|Trapped in the Weird Fish Bathroom
||[08 May 2010|01:45am]
Skipped out on Iron Man 2. Instead came back to SF on the shuttle & got a couple beers with Mike Scott. He once again urged me to tell the tale of the time I got trapped in the bathroom at Weird Fish Restaurant.
The Tale of the Time I Got Trapped in the Bathroom at Weird Fish Restaurant.
It was a Friday night and him, Megan, Liska and I had all arrived to enjoy some fish and beer. At some point I got up to take a whiz. When I'd finished, I flushed, washed my hands, and tried to go back out. But I couldn't. The doorknob was jammed.

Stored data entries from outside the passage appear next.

Relaxed structures: Zr2NbWC4

A uniaxial stress strained Zr2NbWC4 along [100]. Positive strain is tensile. Indices refer to the conventional cell of the ordered crystal (C2/m). The atoms and the rest of the lattice relaxed, so that the only stress is the imposed one.

Zr2NbWC4 (C2/m), relaxed in r2SCAN (VASP):
{"group": "C2/m", "cell": {"a": 10.724, "b": 3.211, "c": 5.557, "beta": 99.93}, "sites": [["C", "4i", 0.1169, 0.5, 0.377], ["C", "4i", 0.1183, 0, 0.8683], ["Nb", "2b", 0, 0.5, 0], ["W", "2c", 0, 0, 0.5], ["Zr", "4i", 0.2486, 0, 0.2497]]}

Zr2NbWC4 (C2/m), relaxed in PBEsol (VASP):
{"group": "C2/m", "cell": {"a": 10.649, "b": 3.187, "c": 5.516, "beta": 99.93}, "sites": [["C", "4i", 0.1168, 0.5, 0.3767], ["C", "4i", 0.1182, 0, 0.8684], ["Nb", "2b", 0, 0.5, 0], ["W", "2c", 0, 0, 0.5], ["Zr", "4i", 0.2485, 0, 0.2496]]}

Zr2NbWC4 (C2/m), -2.4% uniaxial strain along [100], relaxed in r2SCAN (VASP):
{"group": "C2/m", "cell": {"a": 10.466, "b": 3.234, "c": 5.583, "beta": 99.75}, "sites": [["C", "4i", 0.117, 0.5, 0.3768], ["C", "4i", 0.1182, 0, 0.8682], ["Nb", "2b", 0, 0.5, 0], ["W", "2c", 0, 0, 0.5], ["Zr", "4i", 0.2485, 0, 0.2501]]}

Zr2NbWC4 (C2/m), -2.4% uniaxial strain along [100], relaxed in PBEsol (VASP):
{"group": "C2/m", "cell": {"a": 10.393, "b": 3.212, "c": 5.542, "beta": 99.77}, "sites": [["C", "4i", 0.117, 0.5, 0.3766], ["C", "4i", 0.1181, 0, 0.8683], ["Nb", "2b", 0, 0.5, 0], ["W", "2c", 0, 0, 0.5], ["Zr", "4i", 0.2485, 0, 0.25]]}

Zr2NbWC4 (C2/m), -1.2% uniaxial strain along [100], relaxed in r2SCAN (VASP):
{"group": "C2/m", "cell": {"a": 10.594, "b": 3.222, "c": 5.569, "beta": 99.83}, "sites": [["C", "4i", 0.117, 0.5, 0.3769], ["C", "4i", 0.1183, 0, 0.8683], ["Nb", "2b", 0, 0.5, 0], ["W", "2c", 0, 0, 0.5], ["Zr", "4i", 0.2486, 0, 0.2499]]}

Zr2NbWC4 (C2/m), -1.2% uniaxial strain along [100], relaxed in PBEsol (VASP):
{"group": "C2/m", "cell": {"a": 10.521, "b": 3.199, "c": 5.528, "beta": 99.84}, "sites": [["C", "4i", 0.1169, 0.5, 0.3767], ["C", "4i", 0.1182, 0, 0.8683], ["Nb", "2b", 0, 0.5, 0], ["W", "2c", 0, 0, 0.5], ["Zr", "4i", 0.2485, 0, 0.2498]]}

Zr2NbWC4 (C2/m), +1.2% uniaxial strain along [100], relaxed in r2SCAN (VASP):
{"group": "C2/m", "cell": {"a": 10.852, "b": 3.2, "c": 5.547, "beta": 100.05}, "sites": [["C", "4i", 0.1168, 0.5, 0.377], ["C", "4i", 0.1183, 0, 0.8684], ["Nb", "2b", 0, 0.5, 0], ["W", "2c", 0, 0, 0.5], ["Zr", "4i", 0.2486, 0, 0.2495]]}

Zr2NbWC4 (C2/m), +1.2% uniaxial strain along [100], relaxed in PBEsol (VASP):
{"group": "C2/m", "cell": {"a": 10.777, "b": 3.176, "c": 5.505, "beta": 100.04}, "sites": [["C", "4i", 0.1167, 0.5, 0.3768], ["C", "4i", 0.1182, 0, 0.8685], ["Nb", "2b", 0, 0.5, 0], ["W", "2c", 0, 0, 0.5], ["Zr", "4i", 0.2485, 0, 0.2495]]}

Zr2NbWC4 (C2/m), +2.4% uniaxial strain along [100], relaxed in r2SCAN (VASP):
{"group": "C2/m", "cell": {"a": 10.98, "b": 3.19, "c": 5.537, "beta": 100.19}, "sites": [["C", "4i", 0.1166, 0.5, 0.3771], ["C", "4i", 0.1183, 0, 0.8684], ["Nb", "2b", 0, 0.5, 0], ["W", "2c", 0, 0, 0.5], ["Zr", "4i", 0.2486, 0, 0.2493]]}

Zr2NbWC4 (C2/m), +2.4% uniaxial strain along [100], relaxed in PBEsol (VASP):
{"group": "C2/m", "cell": {"a": 10.905, "b": 3.165, "c": 5.495, "beta": 100.17}, "sites": [["C", "4i", 0.1166, 0.5, 0.3769], ["C", "4i", 0.1182, 0, 0.8685], ["Nb", "2b", 0, 0.5, 0], ["W", "2c", 0, 0, 0.5], ["Zr", "4i", 0.2485, 0, 0.2493]]}

Zr2NbWC4 (C2/m), +2.4% uniaxial strain along [100], other dimensions held, relaxed in r2SCAN (VASP):
{"group": "C2/m", "cell": {"a": 10.98, "b": 3.211, "c": 5.561, "beta": 100.16}, "sites": [["C", "4i", 0.1166, 0.5, 0.3771], ["C", "4i", 0.1182, 0, 0.8683], ["Nb", "2b", 0, 0.5, 0], ["W", "2c", 0, 0, 0.5], ["Zr", "4i", 0.2486, 0, 0.2494]]}

Zr2NbWC4 (C2/m), +2.4% uniaxial strain along [100], other dimensions held, relaxed in PBEsol (VASP):
{"group": "C2/m", "cell": {"a": 10.905, "b": 3.187, "c": 5.52, "beta": 100.16}, "sites": [["C", "4i", 0.1165, 0.5, 0.3769], ["C", "4i", 0.1181, 0, 0.8684], ["Nb", "2b", 0, 0.5, 0], ["W", "2c", 0, 0, 0.5], ["Zr", "4i", 0.2485, 0, 0.2494]]}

After some time twisting, turning and examining it, I gave up and started banging on the door to get someone's attention. Eventually someone showed up and I told them that the bathroom door was stuck. They tried opening it from the outside but it wouldn't give. "Try it from your side." I tried it from my side again, no luck. The door knob was jammed and wouldn't give at all.

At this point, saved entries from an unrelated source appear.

Relaxed surfaces of Sn8MoGe22NaTe32 (Cm)

Miller indices refer to the conventional cell with roughly a = 17.6 Å, b = 17.0 Å, c = 12.2 Å, beta = 87.2°. A slab's termination, or an adsorbate's site, needn't be the most stable one. Unless it was free, the lattice is the bulk crystal's, which may come from another functional.

A (001) slab (22 Ge, 1 Mo, 1 Na, 8 Sn and 32 Te atoms, net moment 3 μB), relaxed in r2SCAN+rVV10 with the first 32 atoms held:
64
Lattice="12.2434 0 0 -0.4492 12.2352 0 0 0 24.2058" pbc="T T F"
Ge 0.067 2.849 10.437
Ge 6.19 2.854 10.413
Ge 3.041 5.889 10.432
Ge 9.169 5.945 10.413
Ge 6.021 8.98 10.432
Ge 8.95 12.064 10.437
Ge -0.092 8.973 10.488
Ge 2.824 11.998 10.488
Te 0.224 5.683 10.635
Te 6.337 5.694 10.639
Te 6.124 11.803 10.635
Te 3.364 2.62 10.693
Te 9.511 2.634 10.702
Te 9.299 8.777 10.693
Te 0.018 11.785 10.651
Te 3.199 8.718 10.851
Ge 3.256 2.765 13.481
Ge 9.151 8.88 13.481
Ge 9.4 2.741 13.622
Sn 0.191 5.665 13.617
Sn 6.355 5.676 13.607
Sn 0.038 11.765 13.628
Sn 6.14 11.836 13.617
Te 0.486 2.549 13.711
Mo 3.234 8.685 13.7
Te 9.265 11.656 13.711
Te 6.569 2.569 13.77
Te 9.467 5.576 13.77
Te 3.348 5.741 13.761
Te 0.412 8.65 13.788
Te 6.18 8.679 13.761
Te 3.165 11.506 13.788
Te 0.338 2.692 7.643
Te 6.294 2.688 7.642
Na 9.392 2.749 7.553
Te 9.339 5.847 7.642
Te 9.116 11.799 7.643
Te 3.227 5.685 7.7
Sn 6.211 5.815 7.679
Sn 0.007 5.853 7.665
Te 0.163 8.818 7.721
Te 6.232 8.802 7.7
Te 2.989 11.749 7.721
Sn -0.195 11.99 7.672
Sn 5.945 12.014 7.665
Ge 3.185 2.89 7.889
Ge 9.023 8.947 7.889
Ge 2.893 9.014 7.991
Te 3.535 2.512 16.428
Te 3.325 8.597 16.444
Te 9.413 8.611 16.428
Ge 0.184 2.726 16.481
Ge 6.314 2.773 16.508
Ge 3.114 5.757 16.51
Ge 9.255 5.824 16.508
Ge -0.059 8.871 16.515
Ge 6.156 8.912 16.51
Ge 2.927 11.968 16.515
Ge 9.077 11.952 16.481
Te 9.678 2.473 16.571
Te 0.371 5.519 16.703
Te 6.482 5.553 16.692
Te 0.148 11.66 16.698
Te 6.292 11.662 16.703

A (001) slab (22 Ge, 1 Mo, 1 Na, 8 Sn and 32 Te atoms, net moment 3 μB), relaxed in r2SCAN+rVV10 with the first 32 atoms held:
64
Lattice="12.2434 0 0 -0.4492 12.2352 0 0 0 24.304" pbc="T T F"
Ge 3.158 2.949 10.516
Ge 8.963 8.971 10.516
Ge 2.809 9.094 10.524
Na 9.323 2.815 10.633
Sn -0.03 5.893 10.618
Sn 6.154 5.87 10.612
Sn -0.249 12.042 10.63
Sn 5.904 12.049 10.618
Te 0.258 2.775 10.738
Te 6.216 2.773 10.748
Te 3.142 5.794 10.732
Te 9.251 5.922 10.748
Te 6.119 8.882 10.732
Te 9.031 11.876 10.738
Te 0.036 8.898 10.755
Te 2.903 11.873 10.755
Ge 0.067 2.849 13.543
Ge 6.19 2.854 13.519
Ge 3.041 5.889 13.539
Ge 9.169 5.945 13.519
Ge 6.021 8.98 13.539
Ge 8.95 12.064 13.543
Ge -0.092 8.973 13.594
Ge 2.824 11.998 13.594
Te 0.224 5.683 13.741
Te 6.337 5.694 13.745
Te 6.124 11.803 13.741
Te 3.364 2.62 13.799
Te 9.511 2.634 13.808
Te 9.299 8.777 13.799
Te 0.018 11.785 13.758
Te 3.199 8.718 13.957
Te 9.425 2.717 7.557
Te 0.153 5.744 7.595
Te 6.292 5.737 7.595
Te -0.074 11.873 7.617
Te 6.06 11.871 7.595
Te 3.309 2.731 7.745
Te 9.186 8.829 7.745
Te 3.057 8.855 7.82
Ge 9.285 0.002 7.906
Ge 6.119 2.983 7.938
Ge 12.133 2.956 7.906
Ge 2.88 6.026 7.934
Ge 9.038 6.011 7.938
Ge -0.288 9.105 7.938
Ge 5.878 9.136 7.934
Ge 2.685 12.189 7.938
Te 0.41 2.64 16.534
Te 6.498 2.678 16.55
Ge 3.097 2.907 16.525
Ge 9.245 2.89 16.549
Te 9.357 5.643 16.55
Ge 9.002 9.034 16.525
Te 9.171 11.729 16.534
Te 3.248 5.836 16.574
Te 0.405 8.732 16.613
Mo 3.166 8.75 16.575
Te 6.081 8.775 16.574
Te 3.083 11.51 16.613
Sn 0.026 5.781 16.723
Sn 6.209 5.817 16.721
Sn -0.072 11.871 16.736
Sn 6.018 11.997 16.723

A (110) slab (22 Ge, 1 Mo, 1 Na, 8 Sn and 32 Te atoms, net moment 3 μB), relaxed in r2SCAN+rVV10 with the first 32 atoms held:
64
Lattice="12.2434 0 0 -0.4261 12.2455 0 0 0 24.238" pbc="T T F"
Ge 2.587 3.331 10.44
Ge 2.395 9.468 10.446
Ge 8.724 3.41 10.461
Ge 8.521 9.521 10.51
Sn 5.631 0.409 10.567
Sn 11.733 0.422 10.638
Sn 5.441 6.545 10.56
Sn 11.594 6.557 10.566
Te 2.507 0.508 10.745
Te 5.423 3.552 10.71
Te 11.548 3.57 10.711
Te 2.314 6.671 10.728
Te 8.442 6.688 10.731
Te 5.221 9.675 10.7
Te 11.327 9.692 10.718
Te 8.606 0.59 10.891
Ge 2.62 0.372 13.527
Ge 5.537 3.491 13.514
Ge 11.699 3.513 13.545
Ge 8.536 6.55 13.516
Ge 5.324 9.567 13.529
Ge 11.437 9.622 13.534
Ge 2.382 6.547 13.639
Mo 8.537 0.597 13.714
Te 5.591 0.658 13.718
Te 11.359 0.686 13.746
Te 5.226 6.766 13.72
Te 11.309 6.787 13.704
Te 2.046 9.834 13.723
Te 8.374 3.557 13.772
Te 2.261 3.697 13.778
Te 8.146 9.994 13.776
Na 2.378 6.548 7.51
Te 5.503 6.757 7.544
Te 11.547 0.546 7.636
Te 5.479 0.614 7.583
Te 11.416 6.739 7.558
Te 2.322 3.429 7.7
Te 8.451 3.609 7.735
Te 2.145 9.737 7.699
Te 8.324 9.773 7.748
Ge 2.705 0.378 7.9
Ge 11.845 3.308 7.9
Ge 5.667 3.359 7.911
Ge 8.526 6.431 7.904
Ge 5.557 9.436 7.871
Ge 11.634 9.454 7.889
Ge 8.832 0.292 7.977
Te 8.51 0.691 16.448
Te 8.311 6.797 16.443
Te 2.403 0.686 16.463
Ge 2.534 3.459 16.495
Ge 8.673 3.516 16.503
Te 5.281 3.663 16.467
Te 11.395 3.688 16.506
Ge 2.3 9.571 16.475
Ge 8.437 9.561 16.493
Te 5.052 9.795 16.508
Te 11.176 9.802 16.511
Te 2.19 6.825 16.595
Sn 5.5 0.458 16.721
Sn 11.701 0.492 16.717
Sn 5.356 6.601 16.699
Sn 11.495 6.641 16.699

I thought about how to escape. If I'd had a screwdriver I could unscrew the doorknob and open the door that way. But I didn't think to bring anything with me to the bathroom, not even my phone.
I thought about kicking the door down. How strong is a restaurant door? In the movies people kick open doors all the time, but in real life is it harder? In truth I'd always wanted to kick open a door, and this was shaping up to be a perfect opportunity to do so. But, say I did bust through. It would destroy the door, leaving them with a costly repair bill. Rather than go berzerker on it, I stayed cool and said to the people around the door, "Somebody please call a locksmith who can open this door." They ran off to do so.
In the meantime one of the Mexican restaurant workers outside offered to try opening thedoor. He pulled a suspiciously handy lock picking tool-- some kind of metal flange etc-- and went to work. Despite his expertise, no luck. We'd have wait for the locksmith.
In the meantime, a small crowd had gathered round. Liska and Megan and Mike all communicate with me by shouting through the door. "HOW ARE YOU" Liska asks. "FINE" I reply and then we laugh. "We got you a magazine from the corner store," she says, slipping a mag underneath the door. "It was the only one they had."
I take a look. It's a cheesy porn mag, terribly ugly ladies with huge fake tits.. one of whom Mike later told me he recognized!
So, what could one do? I thanked them and I then I sat, alone, in the bathroom, flipping through ghastly porn, trapped in my head. Luckily it didn't smell too bad. There's some bad art on the walls. I don't have my phone or a book, I look around to see if they have any books, I think there were a couple but nothing good. Like a John Carre paperback maybe.
Eventually I hear a commotion outside the door. The locksmith ha arrived. He gets to work with drilling and screwing and whatever else. Finally, something clicks, and with one firm pull he turns the knob and opens the door, releasing me!
I stumble out into the real world again. People in the restaurant are gathered around looking and they all applaud. I wave to them and walk back to our table, where our food has long since arrived and my fish & chips is cold. They comp us a couple bottles beer. I'm thinking "shouldn't the meal be free?"
Megan and Liska interrogate me as to what it was like inside. At least I had something to read, at least the bathroom was clean.
DENOUEMENT: 20 minutes later ANOTHER lady walks into the bathroom and gets stuck there too!